Abstract

The amended Digital Identity Framework Regulation (“eIDAS 2″) is expected to be implemented by 2026, including its new solution of the Digital Identity Wallet from each Member State for its residents, citizens, and businesses. Widely used public key cryptosystems including those in the current EUDI Wallet prototypes are using electronic signatures and authentication that will need to be replaced by post-quantum resistant cryptography (PQC). In April 2024, the EU recommended general action by the Member States to prepare for quantum capability. We suggest that the European Digital Identity Wallet could be the starting point for an impactful debut of hybrid “quantum resistant” cryptography tools to align the Member States in the transition. We look at the awareness campaigns of ENISA and national cybersecurity authorities in the USA, Spain, UK and Germany on the transition to PQC using a hybrid approach. There seems to be some early consensus that NIST's PQC algorithms are likely to set the international standard. Given the eIDAS 2′s flexible, technologically neutral language, it allows the timely implementation of new secure encryption methods.
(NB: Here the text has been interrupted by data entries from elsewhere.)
Simulation summary

According to GGA-PBEsol, Ge11C (C2, no. 5) has a lowest optical phonon at the zone centre (negative if imaginary) of 47.69 cm⁻¹.

At the GGA-PBEsol level, Cs2GeBr6 (Fm-3m, no. 225) shows a lowest optical phonon at the zone centre (negative if imaginary) of 37.97 cm⁻¹.

At the GGA-PBEsol level, Rb2NaLaF6 (I4/m, no. 87) shows a lowest optical phonon at the zone centre (negative if imaginary) of -37.13 cm⁻¹.

According to PET-MAD-S 1.6 (machine-learned potential), Ti4Mo3 (Cm, no. 8) has a lowest optical phonon at the zone centre (negative if imaginary) of 122.0 cm⁻¹.

According to PET-OMat-S (machine-learned potential), AlBiS2 (P2/c, no. 13) has a lowest optical phonon at the zone centre (negative if imaginary) of 29.30 cm⁻¹.

At the SevenNet-0+D3(BJ) (machine-learned potential) level, CaAgF4 (I41/a, no. 88) shows a lowest optical phonon at the zone centre (negative if imaginary) of 44.24 cm⁻¹.

At the GGA-PBEsol level, Rb2Co2NiS4 (Fmmm, no. 69) shows a lowest optical phonon at the zone centre (negative if imaginary) of 67.89 cm⁻¹.

At the GGA-PBEsol level, Ga3Al2P4Sb (Imm2) shows a lowest optical phonon at the zone centre (negative if imaginary) of 52.24 cm⁻¹.

According to SevenNet-l3i5 (machine-learned potential), BaNi3Ga2 (P-1, no. 2) (remark: doubtful) has a lowest optical phonon at the zone centre (negative if imaginary) of 41.65 cm⁻¹.

At the GGA-PBEsol level, Co2Al (Cmmm, no. 65) shows a lowest optical phonon at the zone centre (negative if imaginary) of 94.58 cm⁻¹.

At the SevenNet-l3i5 (machine-learned potential) level, InGa2N2As (P3m1) shows a lowest optical phonon at the zone centre (negative if imaginary) of 56.10 cm⁻¹.

According to GGA-PBEsol, KBaBi (P63/mmc, no. 194) has a lowest optical phonon at the zone centre (negative if imaginary) of 48.62 cm⁻¹.

According to GGA-PBEsol, SrAgBiSe3 (P21/m, no. 11) has a lowest optical phonon at the zone centre (negative if imaginary) of 32.38 cm⁻¹.

At the GGA-PBEsol level, Pt2Cu3 (P42/m, no. 84) shows a lowest optical phonon at the zone centre (negative if imaginary) of 91.43 cm⁻¹.

At the GGA-PBEsol level, TiCo8 (I4/mmm, no. 139) shows a lowest optical phonon at the zone centre (negative if imaginary) of 158.2 cm⁻¹.

According to rVV10, ScSbSe3 (P21/m, no. 11) has a lowest optical phonon at the zone centre (negative if imaginary) of 48.69 cm⁻¹.

According to PET-OMat-S (machine-learned potential), Na3Ba3As2Bi (P-62m, no. 189) has a lowest optical phonon at the zone centre (negative if imaginary) of 53.20 cm⁻¹.

According to PET-OMat-S (machine-learned potential), Ti2Nb2CN3 (P4mm, no. 99) has a lowest optical phonon at the zone centre (negative if imaginary) of 129.7 cm⁻¹.

According to GGA-PBEsol, Pd3Au8 (C2/m, no. 12) has a lowest optical phonon at the zone centre (negative if imaginary) of 47.45 cm⁻¹.

At the r²SCAN level, NbCrGaC (P63mc) shows a lowest optical phonon at the zone centre (negative if imaginary) of 92.06 cm⁻¹.

At the GGA-PBEsol level, ScHfIr2 (I4/mmm) shows a lowest optical phonon at the zone centre (negative if imaginary) of 115.9 cm⁻¹.

At the GGA-PBEsol level, Ir2NiGe4 (C2/m, no. 12) shows a lowest optical phonon at the zone centre (negative if imaginary) of 94.87 cm⁻¹.

According to GGA-PBEsol, La5Au (P4/mmm, no. 123) has a lowest optical phonon at the zone centre (negative if imaginary) of 38.98 cm⁻¹.

At the SevenNet-l3i5 (machine-learned potential) level, V8Ir (I4/mmm) shows a lowest optical phonon at the zone centre (negative if imaginary) of 82.70 cm⁻¹.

The Wallet could be an exemplary model for large businesses, or app developers, and SMEs that also must transition to PQC to render secure those asymmetrically encrypted quantum-vulnerable digital assets. A very large and relatively fast uptake of the EUDI Wallet system is expected, and if it holds the promises of functionality, user friendliness, and security across the changing technological world, the EUDI Wallet's approach could become a benchmark for the transition to post-quantum capacity.